Finally, another common defense against doping suspicions is “His coach is a stand-up guy” or “Her coach would never stand for that.” This makes at least two seriously flawed assumptions, the chief one being that athletes and coaches don’t often communicate every last thing they do to each other even in athlete-coach relationships portrayed as maximally tight-knit. If you were coaching a world-class runner who seemed to be making startling progress, wouldn’t you just quietly (or openly) attribute all of this to your own wisdom, perhaps even believing yourself at most points along the mental journey?
All of this is somewhat moot, because while D’Amato has done incredible things by domestic standards, rooting for American marathoners is kind of like pulling for the national basketball teams fielded by Great Britain. D’Amato’s 1:06:39 ranks her 20th in the world in 2023, with eighteen of the runners ahead of her being from either Kenya or Ethiopia (Eilish McColgan’s 1:05:43 in April in Berlin is the U.K record and missed Konstance Klosterhalfen’s European and white-chick record from December by two seconds). Her all-time standing in the event is a tie for 82nd place, with a startling 78 of the 81 runners ahead of her being natives of East Africa.

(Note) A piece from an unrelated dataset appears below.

Computed values

Within HSE06, IrRhPt10 in I4/mmm is found to have a DOS within ~0.4 eV of EF of 1.109 states/eV per atom and an alloy formation enthalpy from the P4/mmm parent compounds RhPt₅ and IrPt₅ of -2.839 meV atom⁻¹. Within PBEsol, MgTaN₂ in R-3m, no. 166 is found to have a DOS within ~0.4 eV of EF of 0.271 states/eV per atom. Within WC, ordered Ag₅Si₀.₅Ge₀.₅ in Imm2, no. 44 is found to have a DOS within ~0.4 eV of EF of 0.325 states/eV per atom. Within r2SCAN, ZrMoCN in P31m, no. 157 is found to have a DOS within ~0.4 eV of EF of 0.439 states/eV per atom. Within HSE12s, Ti₆HfSiC₄ in P-6m2, no. 187 (at the lattice parameters of Ti₆AlSiC₄) is found to have a DOS within ~0.4 eV of EF of 0.322 states/eV per atom. InSnBi in Cm, no. 8 was studied in SOGGA11, where its DOS within ~0.4 eV of EF equals 0.544 states/eV per atom. Within r2SCAN, Ta₂NbN₃ in P6₃/mmc, no. 194 is found to have a DOS within ~0.4 eV of EF of 0.257 states/eV per atom. LiCaZn₄Ga₂Al₂ in C222, no. 21 was studied in r2SCAN+D3(BJ), where its DOS within ~0.4 eV of EF equals 0.340 states/eV per atom. Within AM05, Ag₂Cu₃Al₂ in C2/m, no. 12 is found to have a DOS within ~0.4 eV of EF of 0.255 states/eV per atom. Ba2Sc2AsP in Imma was studied in r2SCAN+SOC, where its DOS within ~0.4 eV of EF equals 0.878 states/eV per atom and its alloy formation enthalpy from the P4/nmm parent compounds BaScAs and BaScP equals 1.922 meV atom⁻¹. V₅FeRu₂ in Cmmm, no. 65 was studied in AM05, where its DOS within ~0.4 eV of EF equals 1.116 states/eV per atom. Within WC, ZrNb₅C₆ in P4/mmm, no. 123 is found to have a DOS within ~0.4 eV of EF of 0.354 states/eV per atom. Within r2SCAN, Sc₈CoIr in P-1, no. 2 is found to have a DOS within ~0.4 eV of EF of 1.055 states/eV per atom, a maximum zone-centre vibrational frequency of the computational cell of 260.1 1/cm and an alloy formation enthalpy from the I4/m parent compounds Sc₄Co and Sc₄Ir of -2.055 meV atom⁻¹. TiMoGeC₃ in P3m1, no. 156 (+0.8% equibiaxial strain in (0001)) was studied in LDA, where its DOS within ~0.4 eV of EF equals 0.199 states/eV per atom. L12 CrPd₃ was studied in r2SCAN, where its DOS within ~0.4 eV of EF equals 1.108 states/eV per atom and its largest atomic spin magnetic moment equals 3.573 μ_B. Ta₆CN₅ in Amm2, no. 38 was studied in HSE06, where its DOS within ~0.4 eV of EF equals 0.109 states/eV per atom. Within SCAN+rVV10, W₄AlB in I422, no. 97 is found to have a DOS within ~0.4 eV of EF of 0.561 states/eV per atom and an alloy formation enthalpy from the I4/mcm parent compounds W₂B and W₂Al of 100.8 meV atom⁻¹. NiPt₃Al₈ in Pm-3m, no. 221 was studied in HSE06, where its DOS within ~0.4 eV of EF equals 0.347 states/eV per atom. Within r2SCAN-L, Mg₄IrCu in I422, no. 97 is found to have a DOS within ~0.4 eV of EF of 0.294 states/eV per atom. Ta2W2Ru in Fmmm was studied in r2SCAN+D3(BJ)-ATM, where its DOS within ~0.4 eV of EF equals 0.661 states/eV per atom. Zr8AgAuIn2 in C2/m (+3% biaxial strain in the (001) plane) was studied in r2SCAN+SOC, where its DOS within ~0.4 eV of EF equals 0.956 states/eV per atom and its mean in-plane stress σ∥ (positive = tensile) equals 0.677 GPa. Within PBEsol, Si₅C in P-6m2, no. 187 is found to have a DOS within ~0.4 eV of EF of 0.154 states/eV per atom. Mg₄Au₄Al₃Ga in P-43m, no. 215 was studied in r2SCAN, where its DOS within ~0.4 eV of EF equals 0.371 states/eV per atom, its maximum zone-centre vibrational frequency of the computational cell equals 286.3 1/cm and its alloy formation enthalpy from the F-43m parent compounds MgAuGa and MgAuAl equals -1.368 meV atom⁻¹. Within PBEsol, Hf₃As₄ in I-43d, no. 220 is found to have a DOS within ~0.4 eV of EF of 0.211 states/eV per atom, a shear modulus (VRH average) of 71.76 GPa, a Young's modulus (Voigt–Reuss–Hill average) of 181.7 GPa, a stiffness matrix element C11 of 239.3 GPa, a stiffness matrix element C12 of 74.70 GPa and a stiffness matrix element C44 of 65.47 GPa.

In the marathon, D’Amato stands tied for 45th all-time. Ahead of her are Paula Radcliffe of Great Britain (2:15:23), Sisson, and 42 runners born in either Ethiopia or Kenya. If any Americans running long road events are doping, who cares? They’re laggards on their best days. Between everyone else’s unchallenged or seldom-challenged doping and their superior talent, top Americans need to cut corners just to not fall off the first page of every all-time World Athletics performance list.
Of course, strange things can happen at global-championship marathons. But cheering on characters who are both suspicious and not doing anything on a world stage seems like a waste of fandom, inasmuch as paying close attention to other people’s hyperjogging is remotely forgivable anyway.
Bonus content: Alison Wade’s 2003 interview of Keira Carlstrom (now Keira D’Amato) for the New York Road Runners version of Fast-Women.
The most interesting quote: “During cross country, I was doing between 70 and 80 miles a week. Surprisingly, it never felt like I was doing a lot of miles though.” It still doesn’t feel like she’s doing a lot of miles though. But she seems just as chipper and chirpy now as she comes across in this story, so I think we* can all relax with the unfounded speculation.
Also, it says something grim about both Wade and myself that we’re both still following this shit, though our tendency to work together on projects seems to have inexplicably ebbed over the past twenty years.